Despite threats of lawsuits from operators of sober-living homes, Newport Beach late Tuesday enacted some of the state's tightest restrictions on the facilities.
The unanimous City Council vote, which came after nearly two hours of public comment and discussion, was only a prelude to what is expected to be a drawn-out court battle over the homes, which by the city's count number 76, although critics say there are many more.
And the legal challenges aren't coming only from the operators: Hours before the ordinance was passed, a citizens group filed a $250-million lawsuit against Newport Beach, the City Council and 11 companies that provide sober-living homes, alleging that they have not done enough to stop the proliferation of the facilities.
The dispute probably will serve as a test case for cities throughout the state, many of which have been frustrated by federal and state limits on their ability to regulate group homes.
Residents of coastal communities say they struggle with the number of homes because operators can charge a premium to recovering addicts who want to be near the beach.
According to the lawsuit filed by Concerned Citizens of Newport Beach, the group that had pushed for the ordinance, the city violated residents' due process by failing to "enact effective regulations to address" the negative effects of too many sober-living homes in their neighborhoods.

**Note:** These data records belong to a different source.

- interface between crystalline Zr3AlC4 and a-Al2O3, with 2 O/nm² at the interface: ML-DFT-r2SCAN (remark: a learned potential made the glass; this method failed a lab check) eWF 3.4 eV
- interface between largely disordered Ni3Hf and a-ZrO2: ML-DFT-r2SCAN (remark: a learned potential made the glass; this method failed a lab check) eWF 3.8 eV
- interface between largely disordered Y3Pt and a-Al2O3, with 7 O/nm² at the interface: ML-DFT-r2SCAN (remark: a learned potential made the glass; this method failed a lab check) eWF 3.2 eV
- interface between Pb3Zn and a-HfSiO4: ML-DFT-r2SCAN (remark: a learned potential made the glass; this method failed a lab check) eWF 4.2 eV
- interface between crystalline Zr3ScC4 and a-HfSiO4: ML-DFT-r2SCAN (remark: a learned potential made the glass; this method failed a lab check) eWF 3.8 eV
- interface between Mg3W and a-Al2O3: ML-DFT-r2SCAN (remark: a learned potential made the glass; this method failed a lab check) eWF 3.4 eV
- interface between crystalline Zr3MoC4 and a-ZrO2: ML-DFT-r2SCAN (remark: a learned potential made the glass; this method failed a lab check) eWF 4.0 eV
- largely disordered Pt3Sr on amorphous Al2O3: ML-DFT-r2SCAN (remark: a learned potential made the glass; this method failed a lab check) eWF 4.1 eV
- interface between CaSc and a-ZrO2: ML-DFT-r2SCAN (remark: a learned potential made the glass; this method failed a lab check) eWF 3.5 eV
- crystalline Mo3TiN4 on amorphous ZrO2: ML-DFT-r2SCAN (remark: a learned potential made the glass; this method failed a lab check) eWF 3.8 eV
- interface between largely disordered ReTl and a-HfO2, with 4.5 O/nm² at the interface: ML-DFT-r2SCAN (remark: a learned potential made the glass; this method failed a lab check) eWF 4.7 eV
- interface between largely disordered CuSr and a-ZrO2: ML-DFT-r2SCAN (remark: a learned potential made the glass; this method failed a lab check) eWF 3.5 eV
- interface between crystalline Ti3TaC4 and a-SiO2: ML-DFT-r2SCAN (remark: a learned potential made the glass; this method failed a lab check) eWF 4.2 eV
- interface between Fe3Pt and a-ZrO2: ML-DFT-r2SCAN (remark: a learned potential made the glass; this method failed a lab check) eWF 4.5 eV
- Si3Hf on amorphous HfO2: ML-DFT-r2SCAN (remark: a learned potential made the glass; this method failed a lab check) eWF 3.8 eV
- interface between crystalline IrZn and a-Al2O3, with 7 O/nm² at the interface: ML-DFT-r2SCAN (remark: a learned potential made the glass; this method failed a lab check) eWF 5.5 eV
- interface between NbTa and a-ZrO2, with 4.5 O/nm² at the interface: ML-DFT-r2SCAN (remark: a learned potential made the glass; this method failed a lab check) eWF 3.9 eV
- interface between La3Si and a-HfSiO4: ML-DFT-r2SCAN (remark: a learned potential made the glass; this method failed a lab check) eWF 3.7 eV
- interface between LaTc and a-HfO2: ML-DFT-r2SCAN (remark: a learned potential made the glass; this method failed a lab check) eWF 3.3 eV
- interface between crystalline Ti3Au and a-ZrO2, with 2 O/nm² at the interface: ML-DFT-r2SCAN (remark: a learned potential made the glass; this method failed a lab check) eWF 3.6 eV
- interface between CdSr and a-HfO2: ML-DFT-r2SCAN (remark: a learned potential made the glass; this method failed a lab check) eWF 3.2 eV
- interface between Lu3Nb and a-SiO2: ML-DFT-r2SCAN (remark: a learned potential made the glass; this method failed a lab check) eWF 3.3 eV
- interface between largely disordered BeIr and a-HfO2, with 2 O/nm² at the interface: ML-DFT-r2SCAN (remark: a learned potential made the glass; this method failed a lab check) eWF 4.5 eV
- interface between Cu3Hf and a-Al2O3: ML-DFT-r2SCAN (remark: a learned potential made the glass; this method failed a lab check) eWF 3.9 eV
- interface between Pb3Cr and a-ZrO2: ML-DFT-r2SCAN (remark: a learned potential made the glass; this method failed a lab check) eWF 4.1 eV
- Pd on amorphous Al2O3: ML-DFT-r2SCAN (remark: a learned potential made the glass; this method failed a lab check) eWF 5.1 eV
- interface between NbTa and a-HfO2: ML-DFT-r2SCAN (remark: a learned potential made the glass; this method failed a lab check) eWF 3.7 eV
- interface between largely disordered AuLa and a-Al2O3: ML-DFT-r2SCAN (remark: a learned potential made the glass; this method failed a lab check) eWF 3.4 eV
- interface between crystalline Ta3AlN4 and a-ZrO2: ML-DFT-r2SCAN (remark: a learned potential made the glass; this method failed a lab check) eWF 3.9 eV
- interface between largely disordered La3Ni and a-HfSiO4: ML-DFT-r2SCAN (remark: a learned potential made the glass; this method failed a lab check) eWF 3.6 eV
- interface between crystalline Re3W and a-Al2O3: ML-DFT-r2SCAN (remark: a learned potential made the glass; this method failed a lab check) eWF 4.6 eV
- interface between NiRu and a-ZrO2, with 7 O/nm² at the interface: ML-DFT-r2SCAN (remark: a learned potential made the glass; this method failed a lab check) eWF 5.3 eV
Approximate values from a learned model

Calculations on NaNbO3 (space group Amm2) with ML-DD-r2SCANH with spin-orbit coupling yield an excess of the smallest direct bandgap over the fundamental bandgap at the DD-r2SCANH level of 0.642 eV.
Calculations on Ca2Sc2O5 (space group Pnma, orthorhombic) with ML-DD-r2SCANH with spin-orbit coupling yield an excess of the smallest direct bandgap over the fundamental bandgap at the DD-r2SCANH level of 0.000 eV.
With ML-DD-r2SCANH with spin-orbit coupling, we obtain for Zn2WO5 (space group P21/c, monoclinic) an excess of the smallest direct bandgap over the fundamental bandgap at the DD-r2SCANH level of 0.040 eV.
With ML-DD-r2SCANH with spin-orbit coupling, we obtain for lithium triborate (space group P212121, orthorhombic) an excess of the smallest direct bandgap over the fundamental bandgap at the DD-r2SCANH level of 0.047 eV.
Calculations on AgAlTeS (space group I212121, orthorhombic) with ML-DD-r2SCANH with spin-orbit coupling yield an excess of the smallest direct bandgap over the fundamental bandgap at the DD-r2SCANH level of 0.011 eV.
With ML-DD-r2SCANH with spin-orbit coupling, we obtain for Rb5Mo4AsO16 (space group P-1, triclinic) an excess of the smallest direct bandgap over the fundamental bandgap at the DD-r2SCANH level of 0.021 eV.
Calculations on aluminum vanadate (space group C2/m, monoclinic) with ML-DD-r2SCANH yield an excess of the smallest direct bandgap over the fundamental bandgap at the DD-r2SCANH level of 0.084 eV.
Calculations on SrSn(BO3)2 (space group R-3, rhombohedral) with ML-DD-r2SCANH with spin-orbit coupling yield an excess of the smallest direct bandgap over the fundamental bandgap at the DD-r2SCANH level of 0.406 eV.
Calculations on RbAgPbO3 (space group C2/c, monoclinic) with ML-DD-r2SCANH with spin-orbit coupling yield an excess of the smallest direct bandgap over the fundamental bandgap at the DD-r2SCANH level of 0.059 eV.
With ML-DD-r2SCANH with spin-orbit coupling, we obtain for CsNa7Ag4Sb4 (space group Pmm2) an excess of the smallest direct bandgap over the fundamental bandgap at the DD-r2SCANH level of 0.097 eV.
Calculations on Ag2HgSiTe3S (space group Pmn21, orthorhombic) with ML-DD-r2SCANH with spin-orbit coupling yield an excess of the smallest direct bandgap over the fundamental bandgap at the DD-r2SCANH level of 0.013 eV.
Calculations on barium pyrophosphate (space group P1, triclinic) with ML-DD-r2SCANH yield an excess of the smallest direct bandgap over the fundamental bandgap at the DD-r2SCANH level of 0.042 eV.
Calculations on Cs2GaRe(CN)6 (space group Fm-3m, cubic) with ML-DD-r2SCANH with spin-orbit coupling yield an excess of the smallest direct bandgap over the fundamental bandgap at the DD-r2SCANH level of 0.150 eV.
With ML-DD-r2SCANH with spin-orbit coupling, we obtain for SrCaF4 (space group Cmc21, orthorhombic) an excess of the smallest direct bandgap over the fundamental bandgap at the DD-r2SCANH level of 0.008 eV.
With ML-DD-r2SCANH with spin-orbit coupling, we obtain for K13Bi3Br2Cl18O (space group Cc, monoclinic) an excess of the smallest direct bandgap over the fundamental bandgap at the DD-r2SCANH level of 0.008 eV.
Calculations on K3AlIn2Cl12 (space group P-1, triclinic) with ML-DD-r2SCANH with spin-orbit coupling yield an excess of the smallest direct bandgap over the fundamental bandgap at the DD-r2SCANH level of 0.015 eV.
With ML-DD-r2SCANH with spin-orbit coupling, we obtain for BaIn2O4 (space group Pnma, orthorhombic) an excess of the smallest direct bandgap over the fundamental bandgap at the DD-r2SCANH level of 0.044 eV.
With ML-DD-r2SCANH, we obtain for Hf6Cd2Ni4Bi2O21 (space group Cc, monoclinic) an excess of the smallest direct bandgap over the fundamental bandgap at the DD-r2SCANH level of 0.036 eV.
Calculations on aluminum monoiodide (space group F-43m, cubic) with ML-DD-r2SCANH with spin-orbit coupling yield an excess of the smallest direct bandgap over the fundamental bandgap at the DD-r2SCANH level of 0.304 eV.
With ML-DD-r2SCANH with spin-orbit coupling, we obtain for CdIn2SnAs4 (space group I-4) an excess of the smallest direct bandgap over the fundamental bandgap at the DD-r2SCANH level of 0.000 eV.
With ML-DD-r2SCANH with spin-orbit coupling, we obtain for Bi2TeS5 (space group Immm, orthorhombic) an excess of the smallest direct bandgap over the fundamental bandgap at the DD-r2SCANH level of 0.104 eV.
With ML-DD-r2SCANH with spin-orbit coupling, we obtain for TaAl3CoH4N9 (space group P21/c) an excess of the smallest direct bandgap over the fundamental bandgap at the DD-r2SCANH level of 0.061 eV.
With ML-DD-r2SCANH, we obtain for LiCdP (space group P4/nmm, tetragonal) an excess of the smallest direct bandgap over the fundamental bandgap at the DD-r2SCANH level of 0.003 eV.
Calculations on Li2SiSe2S (space group C2/c, monoclinic) with ML-DD-r2SCANH with spin-orbit coupling yield an excess of the smallest direct bandgap over the fundamental bandgap at the DD-r2SCANH level of 0.095 eV.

According to the 41-page suit, those problems include smoking in public, loitering, increased traffic and parking shortages. The suit also contends that sober-living facility operators engaged in unfair business practices by circumventing state licensing laws and that their facilities have caused a public nuisance.
Concerned Citizens has spent more than $150,000 in legal fees in pushing for an ordinance that would have more teeth than the one the council passed, said Denys Oberman, one of the group's leaders.
Newport's largest sober-living housing provider, Sober Living by the Sea -- which under the ordinance would have to apply for city permits to continue operating dozens of its homes -- also plans to sue the city.
The firm alleges that the ordinance is illegal and discriminatory, said John Peloquin, a vice president of CRC Health Group, Sober Living by the Sea's parent company.
"From where I'm sitting, I've got a city that's trying to put us out of business, plain and simple," Peloquin said.
Recovering substance abusers are considered disabled under fair employment and housing laws, according to the California Department of Alcohol and Drug Programs.
Jim Markman, a private attorney hired by Newport Beach to craft and implement the group home ordinance, said he was disappointed that the city would be mired in lawsuits as it tried to move forward with the new regulations.
The ordinance, he said, went as far as it could without blatantly violating laws that protect groups such as recovering substance abusers from discrimination.
"This whole thing is about balancing the rights of handicapped people under fair housing laws with the rights of people to have the residential character of their neighborhoods maintained," Markman said.
In comments before the vote, Michael Henn, the Newport Beach councilman whose Balboa Peninsula district contains the bulk most of the city's recovery homes, called the ordinance a "very substantive attack on this issue."
The ordinance takes effect Feb. 21 and gives group home operators 90 days to apply for permits to continue operating. The city will hire independent hearing officers, who will start reviewing the applications this summer.